It was a beautiful place to grow up.
It was also a beautiful time. The San Francisco Bay Area of my memories was totally chill: When I think back to high school, I see hemp necklaces, redwoods in the fog, and long walks up hills so steep that I used to see them in my sleep, in dreams where I was falling.
All of these things are still there: the trees, the misty mornings, the sloped cities and, probably, the hemp.
But when people ask me what Oakland or Berkeley or San Francisco are like, I have no idea what to say.
Home isn’t just a place, but also a time.
When I go back now, I’m worst than a tourist. I gape at things that friends who just moved to the area think nothing of. There’s a Whole Foods by Lake Merritt?! People go jogging there at night?? There are bars and restaurants serving $12 burgers by the 19th Street BART???
I wonder if the establishments I used to frequent are still there: the cinema at Jack London Square, the deli at 51st and Telegraph with the good Italian meats, the Virgin Megastore in downtown San Francisco where I looked for CDs from Common, Sublime, and Eminem shortly after I heard him freestyling on the radio late one night, on 106.1, KMEL.
Do these places still exist?
I have no opinion on whether the Bay Area of today is better or worse than it used to be; that’s a complicated question that requires a nuanced understanding of the region that I no longer have. And there probably isn’t a right answer, anyway.
What I do know is that the place I once knew is gone. The streets are the same in name and geography, but their rhythm and personality have changed.
I visited last month, at the end of April, and my main thought was that everything seemed so busy: cars and people and noise everywhere.

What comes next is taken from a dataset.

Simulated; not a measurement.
{"formula": "K3SmHo2Te6", "space_group": "C2/m", "property": "relaxed structure and formation energy", "method": {"name": "r²SCAN+rVV10", "program": "our DFT code"}, "notes": ["A learned potential took the relaxation's first steps, and DFT finished it. No distortion of lower symmetry was looked for, except any that an order of spins or orbitals brings, so the crystal may be unstable against one.", "The values with spin–orbit coupling rest on a further run, with no atom moved. All the others leave it out. In our tests on six compounds, our DFT code and VASP differed by 0.01 eV per atom on average in the coupling's effect on the formation energy.", "The hull is built from a list of measured and predicted phases of these elements, in the same method. Most of those were relaxed by a learned potential and then loosely by DFT, which in a few left the potential's cell as it was.", "A label such as K1 counts that element's sites, in the structure's order.", "The formation energy is relative to bcc K, rhombohedral Sm, hcp Ho (taken without spin, though weak 5d moments would lower that metal by about 20 meV per atom in r²SCAN with 4f frozen) and trigonal Te.", "Our list of phases has no other structure of this formula, so none was compared.", "Sm and Ho are calculated as trivalent, with their 4f electrons held in the core, so those moments and levels are left out. Their PAW files are pslibrary's, regenerated with an added f projector that was set by agreement with VASP.", "Holding 4f in the core leaves false steps in formation energy from one lanthanide to the next. The energy above the hull mostly cancels these steps. A frozen 4f shell overstates the lanthanides' contraction. In our r²SCAN tests against measured cells, insulators' volumes were typically 2% too large with Pr or Nd and 1 to 2% too small with Dy to Tm, against 0.5% too large with Y, La or Lu. Sm's empty 4f level may really lie below the conduction band, and narrow the gap.", "The gap in r²SCAN+rVV10 is typically 20 to 30% too narrow, by our tests.", "With spin–orbit coupling a gap in r²SCAN+rVV10 is usually too narrow, so it needn't be nearer the real one than the gap without.", "Its values with spin–orbit coupling are our DFT code's without it, plus the changes that VASP finds in r²SCAN, since our DFT code can't add it with our PAW files that hold 4f electrons in the core."], "values": {"formation_energy_eV_per_atom": -1.655, "energy_above_hull_meV_per_atom": 1, "band_gap_eV": 1.54, "gap_is_direct": false, "least_direct_gap_eV": 2.17, "density_g_per_cm3": 5.39, "volume_Å3_per_atom": 35.0, "magnetic_order_without_4f_moments": "none", "formation_energy_with_spin_orbit_eV_per_atom": -1.64, "band_gap_with_spin_orbit_eV": 1.24, "least_direct_gap_with_spin_orbit_eV": 2.04, "dimensions_of_bonding": 3, "is_polar": false, "nearest_neighbours_Å": {"Ho–Te": 3.08, "Sm–Te": 3.13, "K–Te": 3.45}, "neighbours": {"K1": "6 Te (2 at 3.45 and 4 at 3.49 Å) [KTe₆ octahedron, angles 79 to 101°]", "K2": "6 Te (2 at 3.46, 2 at 3.48 and 2 at 3.49 Å) [KTe₆ octahedron, angles 79 to 101°]", "Sm": "6 Te (2 at 3.13 and 4 at 3.14 Å) [SmTe₆ octahedron]", "Ho": "6 Te at 3.08 Å [HoTe₆ octahedron]", "Te1": "2 Ho at 3.08 Å, 1 Sm at 3.13 Å and 3 K (1 at 3.45 and 2 at 3.48 Å)", "Te2": "2 Ho at 3.08 Å, 1 Sm at 3.14 Å and 3 K (1 at 3.46 and 2 at 3.49 Å)"}, "lowest_mixture_of_other_formulas": [{"formula": "KHoTe2", "space_group": "R-3m", "share_of_atoms": 0.667, "formation_energy_eV_per_atom": -1.648, "structure_is_by_analogy": true}, {"formula": "KSmTe2", "space_group": "R-3m", "share_of_atoms": 0.333, "formation_energy_eV_per_atom": -1.673, "structure_is_from": "the Materials Project"}], "energy_above_that_mixture_meV_per_atom": 1}, "structure": {"cell": {"a": 7.737, "b": 13.4, "c": 8.502, "beta": 107.67}, "sites": [["K", "2a", 0, 0, 0], ["K", "4g", 0, 0.3353, 0], ["Sm", "2d", 0, 0.5, 0.5], ["Ho", "4h", 0, 0.167, 0.5], ["Te", "4i", 0.2314, 0, 0.7116], ["Te", "8j", 0.2404, 0.3305, 0.7124]], "relaxed_in": "r²SCAN+rVV10", "before_relaxation": {"source": "a calculated one from the Alexandria database", "space_group": "C2/m", "cell": {"a": 7.812, "b": 13.533, "c": 8.648, "beta": 107.54}, "sites": [["K", "2a", 0, 0, 0], ["K", "4g", 0, 0.3349, 0], ["Sm", "2d", 0, 0.5, 0.5], ["Ho", "4h", 0, 0.1669, 0.5], ["Te", "4i", 0.2306, 0, 0.7088], ["Te", "8j", 0.2394, 0.3306, 0.7094]]}}, "notes_on_the_results": {"notes": ["Through its 6 Te, Sm shares edges with 6 Ho. Through its 6 Te, Ho shares edges with 3 Sm and 3 Ho. That count leaves out K.", "No moments survive from a start with parallel spins.", "The band gap is indirect, from Γ to the zone-boundary point k = (0, 1, 0). The least direct gap lies at a point near k = (0, 0.84, 0). Here k is in the reciprocal axes of the conventional cell.", "In VASP's r²SCAN, the gap with spin–orbit coupling is 1.27 eV, against 1.58 eV without it. Its band edges weren't searched for again with spin–orbit coupling, so its gap with that may be too wide."], "on_the_method": {"known_error": "On compounds with a large volume per atom in our tests, it missed measured formation enthalpies by 0.06 eV per atom and volumes by 1.7% on average. Its competing phases and elements may have used any of our builds. Put on one zero, their energies agreed within 0.13 meV per atom in nine of ten, but about one magnetic run in fifty ended in another state."}}, "run_times": {"relaxation_and_ground_state": ["The learned potential PET-OMat, first guess at the structure, which DFT may not use (12 atoms): 8 s on 4 vCPUs (AMD EPYC).", "Our DFT code, r²SCAN+rVV10 single point (12 atoms, 3×3×3 k-mesh, spin-polarised): 16 s on 4 vCPUs (Intel Xeon).", "Our DFT code, r²SCAN+rVV10 single point (12 atoms, 100 k-points): 8 s on 16 vCPUs (AMD EPYC).", "Our DFT code, r²SCAN+rVV10 relaxation (12 atoms, 3×3×3 k-mesh, 5 steps): 7 s on 16 vCPUs (AMD EPYC).", "Our DFT code, r²SCAN+rVV10 single point with band energies, 3 runs (12 atoms, 3×3×3 k-mesh): from 7 s (bands at 31 k-points) to 19 s (bands at 81 k-points) on 16 vCPUs (Intel Xeon), summing to 38 s."]}}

Piedmont Avenue, which I recall as being calm, was packed at 2 o’ clock in the afternoon. Parts of Oakland that were run down were now filled with pedestrians. BART was hellishly crowded, and I use the word “hellish” because it felt so damn hot from all the bodies squeezed, skin to skin, on the train.
One day, I drove out past Walnut Creek to visit a friend, who told me that it cost her more than $2,000 a month to rent an apartment in a plain, suburban neighborhood an hour away, by car, from San Francisco (that’s without traffic).

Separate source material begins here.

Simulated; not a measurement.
{"formula": "Ba4Ga2O7", "space_group": "P2_1/c", "property": "point defect", "of": {"defect": "K on Ba's site", "site": ["Ba", "4e", 0.2503, 0.5452, 0.7945]}, "method": {"name": "DD-RSH-CAM supercell at one k-point, with the atoms held where r²SCAN left them after a search in PBEsol, and corrected for its size", "program": "VASP 6.6.1, with our DFT code for the band gap and the permittivities, and pydefect 0.10.1 for the correction", "known_error": "Four deep acceptors' levels were 0.4 to 1.2 eV deeper than measured."}, "notes": ["This K has no valence electron left to give once the defect's charge is −1, so at +1 the further holes are on the host's atoms. Only the nearest neighbours are listed, so longer bonds may be left out.", "The remaining notes are on the crystal's structure and ground state.", "The gap in r²SCAN is typically 20 to 30% too narrow, by our tests."], "caution": "Some of these results are doubtful; see the notes after them.", "structure": {"cell": {"a": 17.72, "b": 10.683, "c": 7.293, "beta": 98.77}, "sites": [["Ba", "4e", 0.0773, 0.0841, 0.6754], ["Ba", "4e", 0.0964, 0.7144, 0.5066], ["Ba", "4e", 0.2452, 0.2142, 0.9566], ["Ba", "4e", 0.2503, 0.5452, 0.7945], ["Ba", "4e", 0.4043, 0.7365, 0.5486], ["Ba", "4e", 0.4194, 0.1044, 0.6696], ["Ga", "4e", 0.0661, 0.0737, 0.2036], ["Ga", "4e", 0.2652, 0.5599, 0.299], ["Ga", "4e", 0.4106, 0.071, 0.187], ["O", "2a", 0, 0, 0], ["O", "4e", 0.0064, 0.6559, 0.1816], ["O", "4e", 0.1001, 0.5682, 0.8381], ["O", "4e", 0.1418, 0.1848, 0.1793], ["O", "4e", 0.1827, 0.5344, 0.4186], ["O", "4e", 0.2609, 0.0613, 0.6176], ["O", "4e", 0.2842, 0.7196, 0.2319], ["O", "4e", 0.3445, 0.1773, 0.2837], ["O", "4e", 0.3524, 0.0023, 0.9682], ["O", "4e", 0.4254, 0.5638, 0.8481], ["O", "4e", 0.4946, 0.1603, 0.1497]], "relaxed_in": "r²SCAN", "starting_structure": "a measured one from the Crystallography Open Database"}, "values": {"host_band_gap_eV": 6.56, "stable_charges": [1, 0, -1], "further_charges_may_be_stable": true, "transition_levels": [{"charges": "+1/0", "above_valence_band_eV": 1.36, "below_conduction_band_eV": 5.2}, {"charges": "0/-1", "above_valence_band_eV": 2.04, "below_conduction_band_eV": 4.53}]}, "ground_state": {"method": "r²SCAN", "program": "our DFT code", "energy_above_hull_meV_per_atom": 0, "magnetic_order": "none"}, "notes_on_the_results": {"notes": ["Charges from +1 to −1 were calculated, in a supercell of 156 atoms whose images lie 12.9 Å apart. There, at one mean-value k-point, away from Γ, VASP relaxed twelve defect structures with PBEsol, and then, with r²SCAN, the best at each charge that the defect held. A relaxation stops, often at its first step in the second functional, once it is predicted to gain under 4 meV more in the first or 8 meV in the second, and that gain is counted. One that runs out of steps may have up to 50 meV left. The size correction (after Kumagai and Oba) uses a static permittivity taken as 22 to 23 by axis. In our DFT code's perturbation theory with r²SCAN a polar vibration is too near zero in frequency to fix the permittivity, and that vibration is taken as real and very soft. Of three sites it is on the one that is lowest at a charge of −1, by 0.01 and 0.14 eV in PBEsol. Its other charges were started only there, and on another site its levels may differ. Of the six sites that Ba has, only three were calculated.", "VASP then ran DD-RSH-CAM on three of the defect's structures and on the perfect cell, with the atoms held. Those are the states that were stable in r²SCAN or might become so, and the hybrid hasn't tested any other charge. The valence-band top is the perfect cell's highest level, moved by r²SCAN's step from its k-point to the true top, and the gap of 6.6 eV is DD-RSH-CAM's by our DFT code. DD-RSH-CAM's share of exact exchange falls from 100% at short range to 27% at long range, which is the inverse of the crystal's electronic permittivity, and is half way between at 0.4 Å.", "As the Fermi level rises through the gap, the defect's charge goes from +1 to 0, then −1. (+1/0) lies 1.36 eV above the valence-band top and 5.20 eV below the conduction-band bottom. (0/−1) lies 2.04 eV above the valence-band top and 4.53 eV below the conduction-band bottom.", "Counting from the valence-band top, the study from r²SCAN's energies, in HSE06's gap of 5.0 eV, has (0/−1) at 1.05 eV. That puts (0/−1) 3.99 eV below HSE06's conduction-band bottom. That study's energy at a charge of 0 isn't plain r²SCAN's, whose self-interaction tends to spread a carrier. The trapped hole's energy is taken from its orbital, as calculated in the same structure without that carrier.", "At a charge of −1, it has 8 O at 2.63 to 3.18 Å, where Ba had 8 O at 2.60 to 3.24 Å. At a charge of 0, with one unpaired electron and 87% of the atoms' spin on one O, it has 8 O at 2.68 to 3.17 Å and 1 Ga at 3.25 Å, where Ba had 8 O at 2.60 to 3.24 Å and 1 Ga at 3.30 Å. At a charge of +1, it has 7 O at 2.58 to 3.12 Å, where Ba had 7 O at 2.60 to 3.15 Å (of which 1 O is now 3.30 Å away), and lies 0.3 Å off the site, and one O atom has moved 1.9 Å off its site, and two O have formed a bond of 1.55 Å.", "At a charge of +1, DD-RSH-CAM leaves a force of 1.2 eV/Å, net of any in the perfect cell, on an atom, so that state might gain up to some tenths of an eV by relaxing. With self-interaction taken out, the study in r²SCAN traps a hole 1.05 eV from the valence-band top, at a charge of 0. Methods can differ by half an eV or more on such a carrier, even on one structure.", "No starting structure put a second hole into the first one's distortion, so a state with two may lie lower than any here, which would deepen its level or add one.", "In the study in r²SCAN, the last hole at a charge of +1 is bound hardly more deeply, if at all, than one that traps itself in the perfect crystal, which gains 0.75 eV with its self-interaction avoided. So it may belong or pass to the host, and that charge may not be stable. In our tests on nine oxides of Zn, Cd or main-group metals, DD-RSH-CAM's gap was always wider than the measured one, by 0.7 eV on average. So this gap may be too wide, and levels may lie nearer one edge or both than is given."]}, "run_times": {"this_property": ["Our DFT code, r²SCAN DFPT permittivity and Born charges with their ground state (78 atoms, 12 k-points, further k-points of its own for the field's response): 2.6 min on 16 vCPUs (Intel Xeon).", "Our DFT code, RPA@r²SCAN dielectric matrix at one q-point with its ground state (78 atoms, 2 k-points, 5,693 empty bands, 100 eV screening cutoff): 30 min on 16 vCPUs (AMD EPYC).", "Our DFT code, DD-RSH-CAM single point (78 atoms, 4 k-points): 13 min on 32 vCPUs (AMD EPYC).", "Our DFT code, DD-RSH-CAM's screened stand-in single point with band energies (78 atoms, 4 k-points, bands at 1 k-point): 16 min on 32 vCPUs (AMD EPYC).", "Our DFT code, r²SCAN single point (78 atoms, 12 k-points): 63 s on 4 vCPUs (Intel Xeon 6975P-C).", "Our DFT code, HSE06 single point with band energies (78 atoms, 4 k-points, bands at 1 k-point): 11 min on 32 vCPUs (AMD EPYC).", "Our DFT code, r²SCAN single point with band energies (78 atoms, 16 k-points, bands at 4 k-points): 1.9 min on 16 vCPUs (Intel Xeon).", "Our DFT code, r²SCAN DFPT Γ-point phonons, permittivity and Born charges with their ground state (78 atoms, 12 k-points, further k-points of its own for the field's response): 18 min on 16 vCPUs (AMD EPYC).", "pydefect, finite-size charge corrections, 24 runs: 2 to 9 s each on 4 vCPUs, summing to 93 s.", "Its runs, timed or not, include those on the perfect crystal, and the semilocal search for the defect's structures."]}}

I close my eyes and think back to the laid back Bay Area that I remember.
And then, I wonder whether that place ever really existed at all. Maybe it’s not California that’s changed, but me.
I live in Buffalo now, and I’m used to a slower pace of life: fewer people, fewer cars, less traffic, and shorter waits (if any) at restaurants and events.
Maybe the Bay Area was always busy. Maybe I just never noticed the rush because it was all I knew, or because I was a teenaged kid with few worries and lots of free time.
I don’t know. But whatever the truth, I’ll always long for that place that I remember. Real or illusory, it was home. It was mine, and I miss it dearly.